Hell of Self is a hardcore band from Massachusetts/New York/New Jersey featuring current and former members of such bands as Atonement, Typecaste, and Rain of Salvation. Their self-titled EP got my attention from the first note, starting strong with chaotic and hard-hitting structure and confessional lyrics that I resonated with immediately. I spoke with vocalist Geo Hewitt and bassist Zach Stachura to learn more.
Where does the band draw the most influence from musically?
Geo Hewitt: (Foundation album) When the Smoke Clears, (Kickback album) Les 150 Passions Meurtrières, and (Buried Alive album) Death of Your Perfect World are probably the biggest inspirations as far as chord choice and drum parts.
For arrangement, I took a lot from Deftones songs, analyzing song structures and bringing certain parts back to hit harder. Artwork and horror films also play a big part. Certain images can inspire verses in my head or make me want to come up with a guitar part that would be played over whatever I’m watching. Zach and I obsess over the same types of movies and try to find shit that’s shocking with insane imagery.
Zach Stachura: Geo is really the one responsible for Hell of Self. He writes and records almost everything. Then Sean learns the drum parts and will add his own spin to everything, then we jam everything and finalize parts together. It’s great to be around someone who knows exactly what they want out of a band, both musically and visually. It’s also fulfiling to have someone who draws influence from similar exploitation film and music outside of hardcore. It all just works very naturally.
What bands were your members in before Hell of Self?
Geo Hewitt: I’ve filled in and played in a few local bands before when I first moved to the states, but technically this is my first real band that I’ve written the music for and played/recorded on.
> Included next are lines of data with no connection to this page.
GeBiSbS4 in R3m, sheet, 2 layers / rev-vdW-DF2 (remark: doubtful) / ionization potential: 5.8 eV
Bi2O2Se in I4/mmm, (101) surface, 3.7 Å film / HSE06@PBE / ionization potential: 5.6 eV [experiment: Bi2O2Se (I4/mmm): ionisation energy 5.1 eV (n-type, valence band level)]
AlB2P3 in P3m1, (11-20) surface, 8.5 Å film / GGA-PBEsol / ionization potential: 5.2 eV
BeZn2S2Te in Imm2, (010) surface, 7.8 Å film / LAK / ionization potential: 5.0 eV
wurtzite cadmium sulphide, (10-10) surface plane, 3.6 Å thick / HSE06@PBE / ionization potential: 6.4 eV [experiment: CdS (P63mc): ionisation energy 7.26 eV (photoemission)]
orthorhombic germanium monosulfide in Pnma, freestanding sheet, 3-layer / PBE0@PBE / ionization potential: 5.7 eV [experiment: GeS (orthorhombic (GeS-type, Pnma)): ionisation energy 5.7 eV (photoemission)]
CaFCl, freestanding sheet / PBE+D3 (remark: doubtful) / ionization potential: 6.3 eV
magnesium silicon nitride (MgSiN2) in R3m, (11-20) surface plane, 9.2 Å thick / GGA-PBEsol / ionization potential: 4.7 eV
orthorhombic silver indium sulfide, (010) surface plane, 4.1 Å thick / DFT-LDA / ionization potential: 6.2 eV
Zn2SSe in P3m1, (11-20) surface, 5.9 Å film / HSE06 hybrid DFT / ionization potential: 6.7 eV
WMoO6 in Pm, freestanding sheet, 2-layer / GGA-PBE (remark: doubtful) / ionization potential: 8.7 eV
Bi2InSbTe6, freestanding sheet / GGA-PBEsol (remark: doubtful) / ionization potential: 5.1 eV
Sn3Se5S, freestanding sheet / PBE+D3(BJ) (remark: doubtful) / ionization potential: 5.8 eV
GaAlO3 in Pmn21, (100) surface plane, 10.7 Å thick / PBE+D3(BJ) (remark: doubtful: the cells may differ in a second way, such as a distortion that only some of them made, so their differences needn't come from the stated change) / ionization potential: 6.9 eV
α-cristobalite SiO2 in P41212, (001) surface, 6.9 Å film / GGA-PBE / ionization potential: 7.9 eV [experiment: SiO2 (amorphous): ionisation energy 9.4 eV]
GST124 (GeSb2Te4) in R3m, freestanding sheet, 1 layer thick / rev-vdW-DF2 (remark: doubtful) / ionization potential: 5.3 eV
zirconium titanate (ZrTiO4) in P2/c, (001) surface plane, 10.3 Å thick / GGA-PBE / ionization potential: 6.2 eV
MgZn2S3 in P3m1, (11-20) surface, 7.7 Å film / HSE06 hybrid DFT / ionization potential: 6.9 eV
w-indium nitride, (10-10) surface plane, 9.3 Å thick / GGA-PBE / ionization potential: 5.1 eV
Mg2Br3Cl, sheet / rSCAN / ionization potential: 7.1 eV
phosphorus (P), substitutional Sb atom in a sheet, doped with 3.12% antimony / r2SCAN meta-GGA (remark: doubtful) / ionization potential: 6.3 eV
alpha-gallium nitride, (11-20) surface plane, 4.8 Å thick / WC / ionization potential: 5.6 eV [experiment: GaN (P63mc): ionisation energy 7.5 eV (p-type; sum of electron affinity and band gap)]
InAl2NP2 in P3m1, (11-20) surface plane, 3.7 Å thick / DFT-LDA / ionization potential: 5.8 eV
2H-indium arsenide, (10-10) surface plane, 7.5 Å thick / GGA-PBE / ionization potential: 4.9 eV [experiment: InAs (F-43m): ionisation energy 5.42 eV]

Sean was in Dealbreaker, played bass in Vein, and plays drums in Typecaste. TJ played in Atonement, and currently plays in Rain of Salvation and Adrenaline.
Zach Stachura: Atonement, Guilt Ritual, and currently Rain of Salvation.
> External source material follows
Simulation summary

HSE predicts that trigonal Sn<sub>3</sub>HgPb<sub>2</sub>S<sub>6</sub> (#162) (remark: doubtful: the cell and its end members may not have kept one structure) has an enthalpy of mixing ΔH<sub>mix</sub> from the P-3m1 end members SnHgS<sub>2</sub> and SnPbS<sub>2</sub> of 66.28 meV per atom.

Geo, I loved the emotional focus of the EP’s lyrical content. Tell me about the inspiration for these songs.
Geo Hewitt: Thank you, I appreciate that. For me, the main focus of the band is writing about extreme anxiety and emotional issues that I can’t control. Most of the time I find myself expecting the next thing in my life to fall apart and waiting for loved ones to give up on me. Ending my life is something that is constantly on my mind, especially in a manic state.
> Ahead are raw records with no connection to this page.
| Formula | Space group | Method | Remark | Formation energy per atom [eV atom⁻¹] | expt. |
|---|---|---|---|---|---|
| Ga₂InO₆Sc | P3̄m1, No. 164 | SevenNet-l3i5 (machine-learned potential) | - | -2.2 | - |
| GaN₅Sc₂Y₂ | C2/m, No. 12 | SCAN | doubtful: it includes the strain energy of another functional's geometry | -1.6 | - |
| CuGeSb₂Se₅ | P3m1, No. 156 | PET-OMat-S (machine-learned potential) | doubtful: it includes the strain energy of another functional's geometry | -0.2 | - |
| O₄PdSr₂Zn | P4/mmm, No. 123 | LDA | - | -2.0 | - |
| Ba₂BiO₆Ta | P4/mmm, No. 123 | PBE | doubtful: it includes the strain energy of another functional's geometry | -2.3 | - |
| Ge₂NbSc | Pmn2₁, No. 31 | PBE | - | -0.6 | - |
| PdTe₂ (palladium ditelluride) | Pa3̄, No. 205 | RPBE | doubtful: it includes the strain energy of another functional's geometry | -0.3 | PdTe2 (P-3m1): formation enthalpy = -75.75 kJ/mol (298.15 K, solution calorimetry) |
| CoNi₃Si₄ | Pm, No. 6 | PBE | - | -0.5 | - |
| MgZn3SnO6 | R3m | SevenNet-l3i5 (machine-learned potential) | - | -1.6 | - |
| HfO₆SnSr₂ | C2/m, No. 12 | PBE | - | -2.8 | - |
| Pb2CaI6 | P3m1 | SevenNet-l3i5+D3(BJ) (machine-learned potential) | - | -1.3 | - |
| MgO₄Sn₃ | P4mm, No. 99 | MACE-MPA-0 (machine-learned potential) | doubtful: it includes the strain energy of another functional's geometry | -1.7 | - |
| GeNi₈Si₇ | R3, No. 146 | SevenNet-l3i5 (machine-learned potential) | - | -0.4 | - |
| NbO2 | I41/a | AM05 | doubtful: it includes the strain energy of another functional's geometry | -2.5 | NbO2 (α, I41/a): formation enthalpy = -795.3 kJ/mol (298 K) |
| Hf₂O₈TiZr | Pmm2, No. 25 | PBEsol | - | -3.4 | - |
| hexagonal InNi₂ | - | PBE | - | 0.0 | - |
| Cd₂SSe | P4/nmm, No. 129 | TPSS | doubtful: it includes the strain energy of another functional's geometry | -0.5 | - |
| GeO₂ (germanium dioxide) | I4̄m2, No. 119 | r²SCAN+D3(BJ) | doubtful: it includes the strain energy of another functional's geometry | -1.8 | GeO2 (phase not stated): formation enthalpy = -558 kJ/mol, or -1.93 eV/atom (298 K) |
| N₄Si₂Zr | Pm, No. 6 | WC | doubtful: it includes the strain energy of another functional's geometry | -1.3 | - |
| 2H-silicon carbide | P6₃mc, No. 186 | PET-OMat-S (machine-learned potential) | - | -0.3 | SiC (F-43m): formation enthalpy = -73.1 kJ/mol (give or take 0.033, at 298 K) |
| FHfN | F4̄3m, No. 216 | vdW-DF-C09 | - | -2.7 | - |
| Se₄Y₂Zn | Fd3̄m, No. 227 | PBE | doubtful: it includes the strain energy of another functional's geometry | -1.5 | - |
| Mn₂P₄Sb | Pnma, No. 62 | PBE | - | -0.1 | - |
| Al₃In₃P₂Sb₄ | P3m1, No. 156 | r2SCAN | - | -0.3 | - |
| F₈K₂Mn₂Sr | R3̄m, No. 166 | PBE+U | - | -3.2 | - |
| In₄N₆SiZn | Cm, No. 8 | rSCAN | doubtful: it includes the strain energy of another functional's geometry | -0.3 | - |
| alpha-cadmium sulfate | - | SevenNet-l3i5 (machine-learned potential) | - | -1.4 | formation enthalpy = -935 kJ/mol (298 K) |
| SnPtS2Se2 | P2/m | PBEsol | doubtful: it includes the strain energy of another functional's geometry | -0.4 | - |
| MgCo2O3 | Cmc21 | r2SCAN | doubtful: it includes the strain energy of another functional's geometry | -1.6 | - |
| As₂HfP₂Zr | Pm, No. 6 | SCAN | doubtful: it includes the strain energy of another functional's geometry | -0.9 | - |
| CaGeO₆ScSr | F4̄3m, No. 216 | PBEsol | - | -2.7 | - |
| AlAs₂In₂Sb | P3m1, No. 156 | PET-OMat-S (machine-learned potential) | - | -0.2 | - |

I’ll usually try to write lyrics as a coping mechanism to calm myself down, so they initially start out pretty chaotic and may even just be keywords or phrases depicting actions that I want to do to myself in that moment.
Then, later on, in a more “sober” state of mind, I’ll reign it in and try to make it more coherent. The goal isn’t so much to tell a story and be very literal with the lyrics, it’s more so just wanting to convey emotion, and trying to paint a picture of what’s going on inside my head. There’s a lot of different concepts I want to write about at some point, but this is the main topic that affects me daily.
You guys recently opened a portion of the Summer of Fear tour with Vatican, Typecaste, and Life’s Question. What was it like touring with those bands, and what were your favorite shows from that run?
Geo Hewitt: Yes, every date that we got to play on Summer of Fear was so much fun. We never expected the reaction or thought anyone would care when we put the EP out back in April. Being able to hang out with and play with some of our best friends every night was unreal. Vatican is incredibly tight and the nicest people, and Typecaste is one of my favorite bands to watch live. Toronto was insane cause the venue was an old movie theater where they had a compilation of gore and horror images looping on a projector above us while we played the set. This was my first time in Canada, and I’m beyond thankful for the experience. Big thanks to State of Mind for making that happen.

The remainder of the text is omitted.